About half of the refugees are in the Chad border city of Koruk and "are feeling terrified," said UNHCR spokeswoman Helene Caux.
"The city is in a very volatile area and there are a lot of armed men there," Caux told The Associated Press. "Their villages (in Sudan) have been looted and burned, they are telling the UNHCR team. And they say their villages are encircled by militias."
Most of the refugees so far are men, she said. But the arrivals are telling UNHCR that "thousands of women and children are on their way" to Chad, she added.
So far, UNHCR officials have been unable to reach all the refugees around Koruk. An roughly equal number of Darfur refugees have gathered in the nearby Chad town of Figeira. UNHCR is hoping to move the refugees to different camps the agency runs in Chad, Caux said.
U.N. officials say the worsening situation in Darfur has been exacerbated by a recent rebel attack on the capital of neighboring Chad. Chad has accused Sudan of backing those rebels in a bid to prevent deployment of European peacekeepers in an area of Chad where some 400,000 refugees are living.

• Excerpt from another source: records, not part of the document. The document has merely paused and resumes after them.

Computed values

compound & symmetry & case & theory & remark & isotropic ⁷⁵As hyperfine coupling a [MHz] & axial ⁷⁵As hyperfine coupling b (A∥ = a + 2b) [MHz] \\
\hline
zinc-blende GaAs & F-43m & F on As's site, charge +1, spin 1/2, about Cs symmetry, nucleus: As with 4 Ga at 2.45 Å, 6.19 Å from the atom with the most spin, mean of 2 alike & DD-PBE0 on HSE06 geometries & this charge is never the stable one; the isotropic part lacks core polarization & 40.8 & 5.85 \\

Computed values

| Crystal | Symmetry | System | expt. | Theory | Remark | Result |
|---|---|---|---|---|---|---|
| monoclinic C2 Hf2 O2 Sn1 Ti1 | Pm | superlattice, 1/1 stacking | - | LAK | doubtful: it includes the strain energy of another functional's geometry | ΔEf -1.41 eV atom⁻¹ |
| CsSnClBr2 | Pmmm | - | - | r²SCAN | - | reciprocal of the direction-averaged inverse hole effective mass 0.364 m_e |
| CuPt-ordered GaAlAs2 | R3m | - | - | GFN1-xTB (tight binding) | - | atomic volume 22.8 Å³ per atom |
| C1 S1 Si1 Sn1 | - | 2D sheet, bilayer, 0° twist, Sn atop S | - | LAK | doubtful | work function 3.29 eV |
| C15 MgZn2 | Fd-3m | - | MgZn2 (P63/mmc): formation enthalpy = -32.7 kJ/mol (298 K, tin solution calorimetry) | vdW-DF2 | doubtful: it includes the strain energy of another functional's geometry | ΔEf -0.14 eV atom⁻¹ |
| Y2Ir2MgAl | Pmma | 1 + 1 superlattice | - | GGA-PBEsol | - | density of states within about 0.4 eV of the Fermi energy 0.620 states/eV per atom |
| hexagonal intermetallic CoFe | P-6m2 | - | - | GGA-PBEsol | - | ΔEf 0.09 eV atom⁻¹ |
| trigonal TiMoC (titanium molybdenum carbide) | P3m1 | - | - | GGA-PBEsol | - | atomic volume 12.3 Å³ per atom |
| orthorhombic C1 Pb1 Si1 Sn1 | Pmm2 | superlattice, 1/1 stacking | - | LDA | - | ΔEf 0.88 eV atom⁻¹ |
| YInCl2 (yttrium indium chloride) | - | 2D sheet, 180°-twisted bilayer, Cl-on-Cl stacking | - | LDA | doubtful | work function 4.82 eV |
| chalcopyrite magnesium germanium arsenide | - | - | - | GGA-PBE | - | atomic volume 25.9 Å³ per atom |
| rhombohedral Br3 Cd1 Cl3 Cs2 Pb1 | R-3m | superlattice, 2/2 stacking | - | GGA-PBE | doubtful: it includes the strain energy of another functional's geometry | ΔEf -1.56 eV atom⁻¹ |
| tetragonal ordered Cd0.25Mg0.25Zn0.5Se | P-42m | - | - | vdW-DF | - | reciprocal of the direction-averaged inverse hole effective mass 0.309 m_e |
| tetragonal ordered Zn0.5Cd0.5Te | P-4m2 | - | - | rSCAN | - | CBM effective mass 0.10 m_e |
| monoclinic ordered In0.25Ga0.25Al0.5As0.25P0.5Sb0.25 | Pm | superlattice, 1/1 stacking | - | LDA | doubtful: the gap is so narrow that the bands may be crossed or inverted | calculated E_gap 0.03 eV |
| monoclinic S4 Se4 Sn2 W1 Zr1 | P2 | superlattice, 2/2 stacking | - | LDA | - | atomic volume 23.1 Å³ per atom |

We ran r²SCAN+rVV10 on PtSrSb (P-6m2, no. 187) and found that its ω_max is 201 cm-1, its phonon band centre is 106 cm-1, its Debye temperature from the mean phonon frequency is 203 K, its largest phonon band gap is 40 cm-1, its ZPVE is 19.7 meV per atom and its constant-volume specific heat capacity at 298 K is 0.180 kJ/(kg K).
We ran r²SCAN+U on URb₃F₇ (Cm, no. 8) and found that its ω_max is 489 cm-1, its frequency of the uppermost LO branch as q → 0 is 489 cm-1, its phonon band centre is 183 cm-1, its Debye temperature from the mean phonon frequency is 351 K, its largest phonon band gap is 51 cm-1 and its ZPVE is 34.0 meV per atom.
When tetragonal Pb₂CsCl₅ is calculated with r²SCAN+rVV10, the ω_max is 227 cm-1, the frequency of the uppermost LO branch as q → 0 is 221 cm-1, the phonon band centre is 110 cm-1, the Debye temperature from the mean phonon frequency is 210 K, the largest phonon band gap is 0 cm-1 and the ZPVE is 20.4 meV per atom.
We ran r2SCAN on Cu₃Mn (Pm-3m, no. 221) and found that its ω_max is 260 cm-1, its phonon band centre is 165 cm-1, its Debye temperature from the mean phonon frequency is 317 K, its largest phonon band gap is 0 cm-1, its ZPVE is 30.7 meV per atom and its constant-volume specific heat capacity at 298 K is 0.384 kJ/(kg K).
We ran r2SCAN on Pr₃WO₉B (P6₃, no. 173) and found that its ω_max is 1342 cm-1, its frequency of the uppermost LO branch as q → 0 is 1342 cm-1, its phonon band centre is 399 cm-1, its Debye temperature from the mean phonon frequency is 765 K, its largest phonon band gap is 317 cm-1 and its ZPVE is 74.2 meV per atom.
When Zn(IO3)(OH) (Cc) is calculated with r²SCAN+rVV10, the ω_max is 3677 cm-1 and the frequency of the uppermost LO branch as q → 0 is 3677 cm-1.
We ran r2SCAN on Na2Ca3B5O8(SO4)2(OH)2Cl (C2/c) and found that its ω_max is 3640 cm-1, its phonon band centre is 604 cm-1, its Debye temperature from the mean phonon frequency is 1159 K, its largest phonon band gap is 2158 cm-1, its ZPVE is 112.4 meV per atom and its constant-volume specific heat capacity at 298 K is 0.810 kJ/(kg K).
We ran r²SCAN+rVV10 on AcHICl (R3m, no. 160) and found that its ω_max is 1077 cm-1, its frequency of the uppermost LO branch as q → 0 is 1077 cm-1, its phonon band centre is 309 cm-1, its Debye temperature from the mean phonon frequency is 592 K, its largest phonon band gap is 484 cm-1 and its ZPVE is 57.4 meV per atom.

Calculated properties

With PBEsol, we obtain for Cu3YLa2O6 in C2/m (biaxially strained by -1.5% in the (001) plane) (remark: doubtful) a hole mass (harmonic mean over directions) of 1.957 m_e. Calculations on C14N2H6SeS in P1 with r2SCAN+rVV10 yield a calculated band gap of 1.59 eV. With r2SCAN+D3(BJ), we obtain for AsSb5 in Cm (biaxially strained by -0.8% in the (001) plane) a volume of 31.4 Å³/atom. Calculations on Pd10AlGaAs2 in I4/mmm with r2SCAN yield a calculated band gap of 0.00 eV. Calculations on NiPdFe in I4mm with PBEsol yield a density of states within about 0.2 eV of the Fermi level of 0.763 states/eV per atom, a mean Fermi velocity of 3.980 10⁵ m/s, a spin polarisation near the Fermi level of -55.08 %, a shear modulus (Hill average) of 86.53 GPa, a Young's modulus (Hill average) of 227.7 GPa and a largest spin moment on one atom of 2.821 μB. With r2SCAN, we obtain for HgTe in F-43m a volume of 35.6 Å³/atom. Experimentally, it has a volume of 33.70 Å³/atom (diffraction). Calculations on RhRbS2 in R-3m with PBEsol yield a volume of 20.4 Å³/atom. Calculations on Mn2HfAsP in P4/nmm with MACE-MPA-0 (machine-learned potential) yield a shear modulus (Hill average) of 42.65 GPa, a Young's modulus (Hill average) of 115.2 GPa, a highest zone-centre vibration of the computed cell of 392.1 cm⁻¹, an energy relative to the P4/mmm order of 18.79 meV/atom, a Poisson's ratio (Hill average) of 0.351 and a longitudinal speed of sound in a polycrystal of 4.494 km/s. With PET-OMAD-S (machine-learned potential), we obtain for SnPdAgAu in Ama2 (remark: without LO-TO splitting) a highest zone-center phonon of 164 cm-1. With r2SCAN+rVV10, we obtain for Hf2TiSe4Te2 in C2/m a density of states within about 0.2 eV of the Fermi level of 0.225 states/eV per atom. With PBEsol, we obtain for TaLaSn2O6 in R-3 a median energy of the optical transitions of 5.686 eV and a hole mass (harmonic mean over directions) of 0.666 m_e. Calculations on C12F8N4S2 in C2/m with r2SCAN+D3(BJ) yield a lattice constant a of 10.13 Å, a lattice constant b of 6.207 Å, a lattice constant c of 10.47 Å, a density of 2.101 g/cm³, a mean distance to the nearest neighbour of 1.358 Å and a β of the conventional cell of 92.06 °. With PBEsol, we obtain for BiLa3Se2 in P-3m1 (+1.5% biaxial strain in (0001), no Poisson relaxation) a density of states within about 0.2 eV of the Fermi level of 0.506 states/eV per atom, an energy relative to the unstrained cell of 5.926 meV/atom and a mean in-plane stress, positive in tension of 2.097 GPa. With HSE06, we obtain for Fe2MgB2 in I4/mmm (remark: doubtful: it includes the strain energy of another functional's geometry) a formation energy of 0.09 eV/atom. With SevenNet-l3i5+D3(BJ) (machine-learned potential), we obtain for Ga2Mg2S2Se3 in P-3m1 a bulk modulus of 42 GPa. With rVV10, we obtain for ordered Ti0.25Zr0.75SSe in P3m1 (remark: without LO-TO splitting) a highest zone-center phonon of 326 cm-1.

{"formula": "TiSi (titanium monosilicide)", "sg": "Cmmm", "case": "ε_[010] = +1%, uniaxial", "xc": "GGA-PBEsol", "lowest optical phonon at the zone centre (negative if imaginary) [cm⁻¹]": 134.5}
{"formula": "ZrTi3Si4", "sg": "Pmmm", "xc": "GGA-PBEsol", "density [g/cm³]": 4.804, "mean distance to the nearest neighbour [Å]": 2.625, "lattice constant a [Å]": 3.671, "lattice constant b [Å]": 4.281, "lattice constant c [Å]": 7.635, "mean distance from the Zr site to its 12 nearest neighbours [Å]": 2.810}
{"formula": "Sb2SiO5", "sg": "Cmc2_1", "xc": "DFT-LDA", "mean electron effective mass [m_e]": 0.45}
{"formula": "SnH4 (tin(IV) hydride)", "sg": "Cmcm", "xc": "GGA-PBEsol", "formation energy [eV/atom]": 0.16}
{"formula": "Na3TaNb2O9", "sg": "P-3m1", "xc": "GGA-PBE", "lattice constant a [Å]": 5.618, "lattice constant c [Å]": 6.881, "density [g/cm³]": 5.118, "mean distance to the nearest neighbour [Å]": 2.148, "shortest distance from O to its first shell of neighbours [Å]": 1.983, "longest distance from O to its first shell of neighbours [Å]": 1.991}
{"formula": "Hf3Nb2N5", "sg": "R-3m", "case": "ε_[1-100] = +1%, uniaxial", "xc": "r2SCAN meta-GGA", "density of states within about 0.2 eV of the Fermi level [states/eV per atom]": 0.344, "energy relative to the unstrained cell [meV/atom]": 1.285, "uniaxial stress, positive in tension [GPa]": 3.544}
{"formula": "LiLaAg2", "sg": "P4/mmm", "case": "ε_[110] = -1.6%, uniaxial", "xc": "rSCAN", "volume [Å³/atom]": 23.3}
{"formula": "Mo3ReS8", "sg": "Imm2", "case": "uniaxial ε_[100] = +2.4%, ε_⊥ = 0", "xc": "DFT-LDA", "energy relative to the unstrained cell [meV/atom]": 5.768, "uniaxial stress, positive in tension [GPa]": 4.287}
{"formula": "In2Ga2P3As", "sg": "Pm", "xc": "r2SCAN meta-GGA", "volume [Å³/atom]": 23.6}
{"formula": "Ag6NBr3", "sg": "Fm-3m", "xc": "GGA-PBEsol", "remark": "doubtful", "density of states within about 0.2 eV of the Fermi level [states/eV per atom]": 0.042}
{"formula": "Fe2CoGa", "sg": "P4/mmm", "xc": "GGA-PBE", "bulk modulus [GPa]": 178}
{"formula": "FeIr", "sg": "R-3m", "case": "(0001) plane strained biaxially by -1.5%", "xc": "GGA-PBEsol", "lattice constant a [Å]": 2.611, "lattice constant c [Å]": 12.71, "density [g/cm³]": 16.47, "mean distance to the nearest neighbour [Å]": 2.600, "shortest distance from Fe to its first shell of neighbours [Å]": 2.600, "longest distance from Fe to its first shell of neighbours [Å]": 2.611}
{"formula": "rock-salt aluminium nitride", "xc": "GGA-PBEsol", "remark": "doubtful", "energy relative to the wurtzite structure [meV/atom]": 92.79}
{"formula": "gamma-trisilicon tetranitride", "case": "under 1.5 GPa", "xc": "GGA-PBE", "enthalpy relative to the P31c structure [meV/atom]": 123.2}
{"formula": "ScNbO4 (scandium orthoniobate)", "sg": "Cmmm", "case": "ε_[010] = +3%, uniaxial", "xc": "r2SCAN meta-GGA", "calculated band gap [eV]": 2.50, "lab value": "unstrained ScNbO4 (monoclinic wolframite-type, P2/c): band gap = 4.8 eV (powder, UV-vis diffuse reflectance)"}
{"formula": "InGa2Al3N6", "sg": "Cm", "case": "+1% uniaxial strain along [001], other dimensions held", "xc": "GGA-PBEsol", "hole mass (harmonic mean over directions) [m_e]": 0.676, "energy relative to the unstrained cell [meV/atom]": 1.193, "uniaxial stress, positive in tension [GPa]": 3.502}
Q: What does r²SCAN give for the (110) Ca3Ga2Si3O12 garnet surface (a half layer of Ga2O2 termination above O, 2 O, CaSi, 2 O, CaSi, 2 O, CaSi, 2 O, O, Ga2O2 and O, from the bulk band edges)?
A: The IP is 7.27 eV.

Formula	Symmetry	Case	Theory	Remark	Result	experiment
InB7P6As2	P3m1	+1.6% equibiaxial strain in (0001)	rMS-RPBEl	-	DOS near E_F (about ±0.4 eV) 0.113 states/eV per atom	-
Al5In2Sb6As	R3m	-	HSE06	-	calculated E_g (direct) 0.605 eV	-
Zn7Ru	Fm-3m	-	LDA	-	DOS near E_F (about ±0.2 eV) 0.486 states/eV per atom	-
AgScSe2	P-3m1	+1.5% equibiaxial strain in (10-10)	PBEsol	doubtful	electron effective mass m* 0.39 m0	-
Y5SiSe4	I4/m	-	HSE06	doubtful: it includes the strain energy of another functional's geometry	E_f -1.86 eV per atom	-
Pb4Sb6S13	P1	at 1.5 GPa	SG4	-	electron effective mass m* 0.31 m0	-
AlPd6Y2	C2/m	-	MACE-MPA-0 (machine-learned potential)	-	isotropic shear modulus μ (Hill approximation) 26.57 GPa; isotropic Young's modulus in the Voigt–Reuss–Hill (VRH) scheme 73.69 GPa; ν (Hill average) 0.387; longitudinal wave speed c_L in a polycrystal 4.119 km/s; polycrystalline transverse sound velocity 1.768 km/s; Debye temperature from elastic constants 225.7 K	-
LuMn2Sn2	I4/mmm	-3% biaxial strain in the (100) plane	HISS	not the ground state	DOS near E_F (about ±0.2 eV) 0.461 states/eV per atom; maximum spin magnetic moment on a single atom 4.470 μ_B; strain energy 13.76 meV atom⁻¹; mean in-plane stress (negative in compression) -3.316 GPa	-
BF2	P21/c	-	PET-OMat-S+D3(BJ) (machine-learned potential)	-	volume per atom 14.3 Å^3/atom	volume 14.07 Å³/atom (diffraction)
AlAg7	I4/mmm	-	EAM (force field)	-	volume per atom 17.0 Å^3/atom	-
SnHf3	Pm-3n	lattice parameters set to Ta3Sn values	HSE06	-	DOS near E_F (about ±0.2 eV) 0.808 states/eV per atom	-
Cu4PtCo2	Imm2	-	PBEsol+DMFT	-	maximum PM-phase persistent d-shell moment 1.366 μ_B; largest instantaneous d-electron local moment 1.741 μ_B; quasiparticle mass enhancement 3.786	-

Simulation summary

| crystal | case | functional | remark | core-level Al 2p3/2 binding-energy shift (relative to the substrate's own line) [eV] |
|---|---|---|---|---|
| amorphous Al2O3 with 7.2 F per nm² | surface Al atom (bonded to F and 3 O; 1.6 Å below the adsorbate-free surface's top heavy atom) beside intact adsorbed NH3, coverage 0.90 per nm² | HSE06 ΔSCF on r²SCAN+rVV10 geometries | its lab check passed, but had no case like this; one small patch, and a learned potential made the glass; the surface is metastable, as it has a lower form; a bond of the surface opens | -0.09 |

First-principles data

rVV10 run on FePb2 in P42/mnm (remark: not the ground state; doubtful: it includes the strain energy of another functional's geometry) finished: ΔH_f = 0.46 eV atom⁻¹
PBEsol run on PbZn2CdSe2Te2 in Cm finished: ΔH_f = -0.39 eV atom⁻¹
LDA run on Ba3HfZrTiO9 in P3m1 (remark: doubtful: it includes the strain energy of another functional's geometry) finished: ΔH_f = -3.69 eV atom⁻¹
r2SCAN+rVV10 run on MnS2 in P-3m1 finished: ΔH_f = -0.90 eV atom⁻¹ [expt.: MnS2 (Pa-3): formation enthalpy = -210 kJ/mol, or -0.72 eV/atom (298 K, thermochemical tables)]
OFR2 run on ordered Ga0.8In0.2 in C2/m finished: ΔH_f = 0.04 eV atom⁻¹
OFR2 run on Rb2SnH6 in P-3m1 finished: ΔH_f = -0.07 eV atom⁻¹
r2SCAN run on KLa2TaS4O2 in P-1 finished: ΔH_f = -2.41 eV atom⁻¹
SevenNet-l3i5 (machine-learned potential) run on Sr3CaRh4Sn4 in I4mm finished: ΔH_f = -0.68 eV atom⁻¹
rev-vdW-DF2 run on PbF3 in Fm-3m (remark: doubtful: it includes the strain energy of another functional's geometry) finished: ΔH_f = -2.17 eV atom⁻¹
PET-OMat-S+D3(BJ) (machine-learned potential) run on Cd4ZnHgSe6 in P1 finished: ΔH_f = -0.49 eV atom⁻¹
LDA run on CaAl2Bi2 in R-3m finished: ΔH_f = -0.28 eV atom⁻¹
PBEsol run on HfNb2V3N6 in P312 finished: ΔH_f = -1.19 eV atom⁻¹
LDA run on Sc2RuNi in Fm-3m finished: ΔH_f = -0.58 eV atom⁻¹
r2SCAN-L run on TaWCN in Pmm2 finished: ΔH_f = -0.72 eV atom⁻¹
TM run on Mg3Nb2 in R-3m finished: ΔH_f = 0.20 eV atom⁻¹
PBEsol run on ordered In0.2Al0.8Sb in R3m finished: ΔH_f = -0.10 eV atom⁻¹
r2SCAN run on ordered Hf0.8Zr0.2 in I4/m finished: ΔH_f = 0.08 eV atom⁻¹
PET-OMat-S (machine-learned potential) run on Ta2Ge3 in I4/mmm finished: ΔH_f = -0.08 eV atom⁻¹
BEEF-vdW run on InAsS in P21/m finished: ΔH_f = -0.35 eV atom⁻¹
PET-MAD-S 1.6+D3(BJ) (machine-learned potential) run on ScAt3 in Cmcm (remark: doubtful: it relaxed to a cell whose proportions differ from the given one's by over 8%) finished: ΔH_f = -1.21 eV atom⁻¹
HSE06 run on TiV5Sn2 in P-4m2 (remark: doubtful: it includes the strain energy of another functional's geometry) finished: ΔH_f = -0.14 eV atom⁻¹
BLYP run on Co2PbGe2 in P-3m1 finished: ΔH_f = 0.31 eV atom⁻¹
PBEsol run on Na2Li2ZrO4 in C2/m finished: ΔH_f = -2.34 eV atom⁻¹
revTPSS run on SnTi2Se6 in C2/m (remark: doubtful: it includes the strain energy of another functional's geometry) finished: ΔH_f = -0.89 eV atom⁻¹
BaSrTlInI6 (space group R3) by r2SCAN → calculated energy band gap 3.43 eV
Hf5In2 (space group P-1), Ga substituting for In, 1 in 8 by PBEsol → lattice parameter along the a axis 3.103 Å, b lattice parameter 6.919 Å, cell parameter along the c axis 7.626 Å, mean dopant-site bond length (CN = 12) 3.079 Å, atomic volume change ΔΩ/Ω0 -1.014 %
CuBiSF2 (space group Cmcm) by r2SCAN → formation energy per atom -1.47 eV atom⁻¹
stillwellite-type lead borophosphate, neutral H interstitial, 24-atom cell, μi = μi(pure element) by MACE-MPA-0 (machine-learned potential) → formation enthalpy -0.22 eV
{"formula": "WReS4", "sg": "P21/m", "case": "at 1 GPa", "xc": "LDA", "D(E) averaged from about 0.4 eV below to about 0.4 eV above EF [states/eV per atom]": 0.335}
{"formula": "TaWSe4", "sg": "P-3m1", "case": "-0.8% [1-100] uniaxial strain", "xc": "PBE+D3(BJ)", "theoretical band gap Eg [eV]": 0.0}
{"formula": "Ga2SeTe2", "case": "nanosheet", "xc": "PBEsol", "mean nearest-neighbour distance [Å]": 2.663, "z_max − z_min of the atomic positions [Å]": 6.580, "unit-cell parameter a [Å]": 3.840, "average of the 6 shortest interatomic distances from the Ga site [Å]": 2.772}
{"formula": "WN", "sg": "Fm-3m", "xc": "SCAN", "D(E) averaged from about 0.2 eV below to about 0.2 eV above EF [states/eV per atom]": 0.660}
{"formula": "NiFe", "sg": "R-3m", "xc": "PBEsol", "D(E) averaged from about 0.2 eV below to about 0.2 eV above EF [states/eV per atom]": 0.896, "mean magnitude of the group velocity on the Fermi surface [10⁵ m/s]": 3.531, "spin polarization near the Fermi level [%]": -46.36, "highest spin moment of any atom [μB]": 2.428, "experimental value": "Fe0.5Ni0.5 (alloy, Fm-3m): ordered moment = 2.54 μB (single crystal, for Fe, 300 K, disordered, neutron scattering)"}
{"formula": "hexagonal diamond Si", "sg": "P6_3/mmc", "case": "+1.6% [0001] uniaxial strain", "xc": "GFN1-xTB (tight binding)", "volume per atom [A^3/atom]": 22, "experimental value": "unstrained Si (Fd-3m): volume = 20.02 Å³/atom (diffraction)"}
{"formula": "Al2SeS", "sg": "P3m1", "case": "(0001) biaxial strain, ε∥ = +4.5%, ε⊥ = 0", "xc": "HSE06@PBE", "theoretical Eg^dir [eV]": 2.287}
{"formula": "Mo2Se3Te", "sg": "Imm2", "xc": "r²SCAN+D3(BJ)", "volume per atom [A^3/atom]": 22}
{"formula": "AlSbO4", "sg": "P3121", "case": "at 6 GPa", "xc": "HSE06", "theoretical band gap Eg [eV]": 4.2}
{"formula": "ZnHgS2", "sg": "P3m1", "xc": "PBE", "ΔHf [eV atom⁻¹]": -0.4}
{"formula": "In3Cu3Sn2", "sg": "Pmm2", "case": "same cell size and shape as Ag3Cu3Sn2", "xc": "PBEsol", "D(E) averaged from about 0.2 eV below to about 0.2 eV above EF [states/eV per atom]": 0.361}
{"formula": "Tl6MnO4", "sg": "P63mc", "xc": "PBE+U", "highest spin moment of any atom [μB]": 4.510}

Computed values

Crystal	Symmetry	Case	Functional	Nearest-neighbour Ga–O distance, charge state +1 [Å]	Gallium displacement from the lattice site in the +1 charge state [Å]	Nearest-neighbour Ga–O distance, charge state -1 [Å]	Gallium displacement from the lattice site in the -1 charge state [Å]
cubic SrTiO3	Pm-3m	Ga on Sr's site	HSE	1.94	1.08	2.66	0.14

hybrid DFT (HSE06) run on AlCuP4Sn2 [I-42m] finished: calculated least direct gap = 1.28 eV, density = 4.25 g/cm³
hybrid DFT (HSE06) run on F12K2OZr3 [R-3m] finished: calculated least direct gap = 7.66 eV
hybrid DFT (HSE06) run on Bi2CdTcO6 [R3] finished: calculated least direct gap = 2.49 eV
DFT (r2SCAN) run on Li2S4SiSr [I-42m] finished: calculated least direct gap = 3.19 eV [measured: band gap 3.94 eV (powder, 295 K, diffuse reflectance)]
DFT-PBE run on CsTiCuAs2 [I-4m2] finished: calculated least direct gap = 1.07 eV
hybrid DFT (HSE06) run on Ga5SbP4 [Imm2] finished: calculated least direct gap = 1.39 eV, density = 4.51 g/cm³, energy above competing phases = 40 meV/atom
hybrid DFT (HSE06) run on potassium trichloride [Pnma] finished: calculated least direct gap = 4.27 eV, density = 2.06 g/cm³
hybrid DFT (HSE06) run on lithium hexachloroniobate [R-3] finished: calculated least direct gap = 3.28 eV
hybrid DFT (HSE06) run on MnNiO6Tl2 [R3] finished: calculated least direct gap = 2.43 eV, density = 9.25 g/cm³
hybrid DFT (HSE06) run on AuNa2Sb [Cmcm] finished: calculated least direct gap = 0.72 eV, calculated band gap with spin-orbit coupling = 0.53 eV
hybrid DFT (HSE06) run on BaMgBiH [P3m1] finished: calculated least direct gap = 2.23 eV
hybrid DFT (HSE06) run on BC6N [P2221] finished: calculated least direct gap = 4.39 eV
hybrid DFT (HSE06) run on ClMnSbSe2 [C2/m] finished: calculated least direct gap = 2.02 eV
hybrid DFT (HSE06) run on GeTe2 [I-42d] finished: calculated least direct gap = 1.59 eV
hybrid DFT (HSE06) run on Cu2HgSiS4 [Pmn21] finished: calculated least direct gap = 1.68 eV, density = 5.13 g/cm³, energy above competing phases = -32 meV/atom [measured: density 5.218 g/cm³ (wurtz-stannite, 300 K, X-ray)]
hybrid DFT (HSE06) run on LiBaBr3 [Cmcm] finished: calculated least direct gap = 5.45 eV
hybrid DFT (HSE06) run on B2O21Sb12 [P1] finished: calculated least direct gap = 3.39 eV
hybrid DFT (HSE06) run on Br2CaNa2Te [I4/mmm] finished: calculated least direct gap = 3.20 eV
hybrid DFT (HSE06) run on Li2SbTl [Fm-3m] finished: calculated least direct gap = 0.51 eV, density = 6.45 g/cm³, energy above competing phases = 31 meV/atom
hybrid DFT (HSE06) run on NaBaSb [P63/mmc] finished: calculated least direct gap = 1.18 eV
DFT (r2SCAN) run on chalcopyrite-type LiN2P finished: calculated least direct gap = 5.24 eV
hybrid DFT (HSE06) run on BMo2O12Sb3 [C2/c] finished: calculated least direct gap = 3.50 eV
hybrid DFT (HSE06) run on zinc germanium dinitride [P-4m2] finished: calculated least direct gap = 2.51 eV, density = 6.11 g/cm³ [measured: ZnGeN2 (Pna21): band gap 3.2 eV]
hybrid DFT (HSE06) run on ClGaS [Pnnm] finished: calculated least direct gap = 4.33 eV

Computed values

Q: What does HSE06-D3(BJ)//r2SCAN+rVV10 give for the reaction SiH2Cl2(g) → SiHCl2* + H* (dissociative adsorption) at the two atoms of one dimer (bare Si and bare Si) on bare Si(001)-(2×1) surface, biaxial strain +1.5% (2.44 nm² cell) (remark: not checked against measurements)?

Sudan's Arab-dominated government has been accused of unleashing janjaweed forces to commit atrocities against Darfur's ethnic African communities in the fight with rebel groups. At least 200,000 people have been killed and 2.5 million displaced since the violence began five years ago.
Caux said refugees are reporting that their villages were attacked by men on horses and camels, a description similar to those provided of earlier incidents involving the janjaweed.
The Sudanese army said its attacks forced rebels to retreat into neighboring Chad, a provocative accusation at a time of escalating tension between the two countries. Both nations accuse each other of hosting hostile rebel groups, allegations that became even more sensitive after Chadian rebels attacked Chad's capital last weekend.
Darfur rebels have denied any of their fighters were in the towns attacked by the government Friday and said some 200 people were killed in the attacks by helicopter gunships and fixed-wing aircraft.
Caux said UNHCR was looking at way to assist people still trapped in the three towns bombed by Sudan.
"Thousands of households have been directly affected by the bombings and attacks," she said.